Unit tests #

Testing software #

Testing is an integral part of software development.

Different terminologies coexists to categorize software tests (more or less precise, an with overlapping meanings). Common categories are:

functional vs non-functional test
unit vs integration test
security test
performance test
regression test
etc.

A test can help developers clarify what a program (resp. component, method) is expected to do. So in a sense, tests are part of the documentation or specification of a system, because they provide precise examples of the expected behavior of the program (resp. component, method).

This is why tests are often part of the development process itself. Notably, test-driven development consists in developing tests cases before software is fully developed.

Unit tests #

A unit test is usually understood as:

testing the behavior of a small piece of code (typically a method),

automated (typically integrated to the build process),

fast.

Besides, most unit tests are concerned with correctness (rather than performance for instance).

Warning. The tests used to evaluate assignments in this course are implemented via libraries for unit testing. However, many of them do not qualify as unit tests.

In its simplest form, a unit test can be viewed as a pair

$\qquad$ (input, expected output)

for a given computational problem.

Example. Consider the following problem:

Input: a (finite) array of positive integers, representing the successive values of a stock, one value per day.

### [What the task asks]
List the three characteristics by which, according to the page on unit tests, a unit test is usually understood.

### [Data extract]
## yttrium gold silicide (Y3Au7Si4) (space group C2/m)
r2SCAN results
ε2 at 0.5 eV excluding the intraband (Drude) term: 41
ε2 at 0.75 eV excluding the intraband (Drude) term: 34
ε2 at 1 eV excluding the intraband (Drude) term: 24
ε2 at 1.25 eV excluding the intraband (Drude) term: 26
ε2 at 1.5 eV excluding the intraband (Drude) term: 26
ε2 at 2 eV excluding the intraband (Drude) term: 23

## LiRbTeCl6 (space group P312)
r²SCAN shifted to the HSE06 gap + spin-orbit coupling results
threshold energy for direct absorption of 1 per micrometer: 3.52 eV
theoretical offset of the absorption onset above the band gap: 0.01 eV
threshold energy for direct absorption of 10 per micrometer: 3.55 eV
α at 589 nm (direct transitions only): 0.00 per μm
photovoltaic efficiency limit of a 0.5 μm film from direct optical transitions: 1.2 %

## lanthanum gallium silicide (LaGaSi) (space group I4_1md)
r2SCAN results
volume: 22.4 Å3/atom

## ordered Ba0.2Sr0.8MoO3 (space group P4/mmm)
HSE06 results
largest absolute integrated magnetization in any Mo atomic sphere: 1.16 μB

## intermetallic Ga5Sn4 (space group I4/mmm)
r2SCAN results
mean Bader effective charge QB of Ga: -0.04 e
mean Bader effective charge QB of Sn: 0.05 e

## BaAsH (space group P21/m)
r²SCAN+rVV10 results
H 1s PDOS per atom integrated over occupied states: 1.0
centroid of the occupied H 1s PDOS (E_VBM = 0): -6.26 eV

## potassium lead fluoride (K2Pb3F8) (space group C2/m)
r2SCAN results
b-axis electron effective mass: 0.64 m_e
effective electron mass at 2° to the [10−1] direction: 0.73 m_e
electron effective mass at 24° from the normal to the ab plane: 0.90 m_e

## SrTl2SiO4 (space group Pmn2_1)
r²SCAN+rVV10 results
closest Si–O contact distance: 1.63 angstrom
closest Sr–O contact distance: 2.37 angstrom
closest Tl–O contact distance: 2.37 angstrom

Computed values

Calculations on S5Sn3Te (space group P31m, no. 157) with mBEEF (remark: doubtful: it includes the strain energy of another functional's geometry) yield a formation energy of -0.31 eV/atom.
With PET-OMat-S (machine-learned potential), we obtain for Na2PtS2 (space group Cmc21) a formation energy of -0.88 eV/atom.
Calculations on C2GeSbTi4 (space group P-6m2, no. 187) with LAK (remark: doubtful: it includes the strain energy of another functional's geometry) yield a formation energy of -0.71 eV/atom.
Calculations on AlCMoTa (space group P6_3mc, no. 186) with HSE yield a formation energy of -0.42 eV/atom.
Calculations on Pd2PtV (space group P4/mmm, no. 123) with MACE-MPA-0 (machine-learned potential) yield a formation energy of -0.31 eV/atom.
Calculations on Mg8SnGe3 (space group Pm-3m) with GGA-PBEsol yield a formation energy of -0.26 eV/atom.
Calculations on BaMnO6W (space group P312, no. 149) with r²SCAN yield a formation energy of -2.55 eV/atom.
With HSE, we obtain for CaGeZn3 (space group P4mm, no. 99) a formation energy of -0.28 eV/atom.
Calculations on Cs4Sb2Zn (space group R-3m, no. 166) with r²SCAN yield a formation energy of -0.59 eV/atom.
With vdW-DF, we obtain for InLaTe2 (space group R3m, no. 160) a formation energy of -1.17 eV/atom.
With OFR2, we obtain for PbRh4Si3Sr4 (space group I4mm, no. 107) (remark: doubtful: it includes the strain energy of another functional's geometry) a formation energy of -0.67 eV/atom.
Calculations on MgCd4Te5 (space group R3m) with r²SCAN yield a formation energy of -0.67 eV/atom.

| Formula | Symmetry | Case | experiment | Theory | Formation energy per atom [eV atom⁻¹] |
|---|---|---|---|---|---|
| MoSe | C2/m | - | Mo6Se6 (phase not stated): formation enthalpy = -478.4 kJ/mol (298 K, fluorine combustion calorimetry) | r²SCAN | -0.52 |
| TiRu2P3 | P21/m | - | - | r²SCAN+rVV10 | -0.79 |
| SrGaS3 | P-1 | - | - | r²SCAN | -1.37 |
| FeScSe3 | P3m1 | - | - | r²SCAN+rVV10 | -1.09 |
| SrSc₂IrO₆ | P2₁/c | no spin | - | r²SCAN | -2.78 |
| W5Si2 | P4/mbm | - | - | r²SCAN | 0.00 |
| V₄ZnSi₃ | I4/mcm | - | - | r²SCAN | -0.46 |
| Sn₃MoO₆ | P2₁ | - | - | r²SCAN+rVV10 | -1.60 |
| CrAu₇Bi | P2/m | - | - | r²SCAN | -0.03 |
| W₂MoO₇ | P1̄ | - | - | r²SCAN+U+rVV10 | -2.11 |
| Nb₂V₄CrMnSiB₄ | P4/mcc | - | - | r²SCAN | -0.67 |
| CaAgSe₂ | Cm | - | - | r²SCAN | -1.19 |
| Sr₂LaCu₃O₆ | Pmma | - | - | HSE06 | -1.95 |
| YNb3O6 | P-62m | - | - | r²SCAN | -2.99 |
| Ba₂CaY₂C₃ | P2₁/m | - | - | r²SCAN | -0.24 |
| TiNb₂O₅ | P1̄ | - | - | r²SCAN+U | -2.91 |
| Mn4AlSi3 | Cmcm | - | - | r²SCAN | -0.28 |
| Be2AlGe2N5 | P21 | - | - | r²SCAN | -0.93 |
| Mg₂VSe₄F | Pm | - | - | r²SCAN+rVV10 | -1.49 |
| In₂SiS₅ | Cmc2₁ | - | - | r²SCAN+rVV10 | -0.71 |
| KCuHfS3 | Cmcm | - | - | r²SCAN | -1.48 |
| TiO₂ | C2/c | - | TiO2 (rutile, P42/mnm): formation enthalpy = -944 kJ/mol (298 K) | r²SCAN | -3.22 |
| Cr₂Si | Pmmn | - | - | r²SCAN+rVV10 | -0.16 |
| La₂PtO₅ | C2/c | - | - | r²SCAN | -2.56 |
r²SCAN predicts that an O atom (bonded to 1 Ga and 3 Zn; 3.21 Å from the defect) at interstitial H (charge +1; as a hydroxyl; nearest metals Zn at 2.3 Å, Ga at 2.4 Å, Ga at 2.8 Å, Zn at 3.0 Å and Zn at 3.1 Å) in amorphous ternary oxide containing gallium and zinc in a mole ratio of 1 to 2 (remark: such values missed their lab check; a learned potential made the glass; includes a lasting rearrangement of the glass; the sign means little, as η is near 1) has a nuclear quadrupole coupling constant C_Q of ¹⁷O of -3.18 MHz and a η (EFG) of 0.94.
r2SCAN+rVV10//rev-vdW-DF2 predicts that cleavage of iodine from surface-bound SiFI₃, with SiFI₂ and I both staying adsorbed, on tetragonal WSi₂(112) terminated by silicon (remark: the same calculation in rev-vdW-DF2 missed its lab check; the saddle is mainly another motion than the bond's breaking) has a reaction barrier measured from the adsorbed reactant of 0.37 eV and an apparent activation energy relative to the gas-phase reactant of -0.39 eV.
RPBE gives the metal-to-metal interface of fcc Rh(111) with an interfacial S dose of 12.4 × 10¹⁴ at/cm² (listed bottom first, close-packed rows parallel across the junction, the two leads twinned) (remark: the same calculation in r2SCAN missed its lab check; an idealized interface; the parted faces rebuild; a small or negative work is unsure; a lower structure may exist) a work of separation W_sep at the weakest plane of 0.08 J m⁻².
optB88-vdW//rev-vdW-DF2 predicts that the surface species AlH₂(pentane-2,4-dionato) on aluminum/cobalt-terminated CoAl(110) (acac: acetylacetonate) (remark: the same calculation in rev-vdW-DF2 missed its lab check on binding energies; some starts fell apart, so it may be short-lived) has a G_ads (harmonic), 10 Pa, 200 °C of -1.98 eV, a G_ads (harmonic), 10 Pa, 300 °C of -1.70 eV and a G_ads (harmonic), 10 Pa, 400 °C of -1.43 eV.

Formula, System, Theory, Result
the gas-phase reaction Cu(hfac)2(NMe3) → Cu(hfac)2 + NMe3, hfac: hexafluoroacetylacetonato, PBE0-D3(BJ), "r(Cu-N), leaving ligand, reactant geometry 2.056 Å; Wiberg-Mayer bond order to the leaving group (total) 0.29; relaxed force constant of the bond that breaks 102 N/m; QTAIM charge of the leaving ligand in the reactant 0.21 e; De to unrelaxed fragments 169 kJ/mol"
gas-phase reaction CuCp(N2) → CuCp + N2, -, PBE0-D3(BJ), "r(Cu-N), leaving ligand, reactant geometry 1.784 Å; Wiberg-Mayer bond order to the leaving group (total) 0.50; relaxed force constant of the bond that breaks 228 N/m; QTAIM charge of the leaving ligand in the reactant -0.15 e; De to unrelaxed fragments 126 kJ/mol"
gas-phase reaction Cu(nacnac)(py) → Cu(nacnac) + pyridine, "nacnac: N,N'-dimethyl-2,4-pentanediiminato, py: pyridine", PBE0-D3(BJ), "r(Cu-N), leaving ligand, reactant geometry 1.910 Å; Wiberg-Mayer bond order to the leaving group (total) 0.34; relaxed force constant of the bond that breaks 142 N/m; QTAIM charge of the leaving ligand in the reactant -0.02 e; De to unrelaxed fragments 128 kJ/mol"
gas-phase reaction Cu(acac)(NMe3) → Cu(acac) + NMe3, acac: acetylacetonato, PBE0-D3(BJ), "r(Cu-N), leaving ligand, reactant geometry 1.953 Å; Wiberg-Mayer bond order to the leaving group (total) 0.29; relaxed force constant of the bond that breaks 141 N/m; QTAIM charge of the leaving ligand in the reactant 0.13 e; De to unrelaxed fragments 162 kJ/mol"
gas-phase reaction Cu(hfac)2(NH3) → Cu(hfac)2 + NH3, hfac: hexafluoroacetylacetonato, PBE0-D3(BJ), "r(Cu-N), leaving ligand, reactant geometry 2.015 Å; Wiberg-Mayer bond order to the leaving group (total) 0.31; relaxed force constant of the bond that breaks 116 N/m; QTAIM charge of the leaving ligand in the reactant 0.18 e; De to unrelaxed fragments 142 kJ/mol"
the gas-phase reaction Cu(iPr-fmd) → Cu + iPr-fmd, "iPr-fmd: N,N'-diisopropylformamidinato", PBE0-D3(BJ), "r(Cu-N), leaving ligand, reactant geometry 2.011 Å; Wiberg-Mayer bond order to the leaving group (total) 0.67; QTAIM charge of the leaving ligand in the reactant -0.58 e; De to unrelaxed fragments 264 kJ/mol"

Task: estimate the r2SCAN+U shifted to the HSE06 gap result for CuF7FeRa (C2).
Answer: refractive index at long wavelengths 1.55, electronic permittivity 2.41, refractive index at 589 nm 1.57, birefringence at long wavelengths 0.024, birefringence at 589 nm 0.026 and Abbe number 64

Q: What does r2SCAN give for Sr2Au5Al (I4mm)?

### [Response to this exercise]
- testing the behavior of a small piece of code (typically a method)
- automated (typically integrated to the build process)
- fast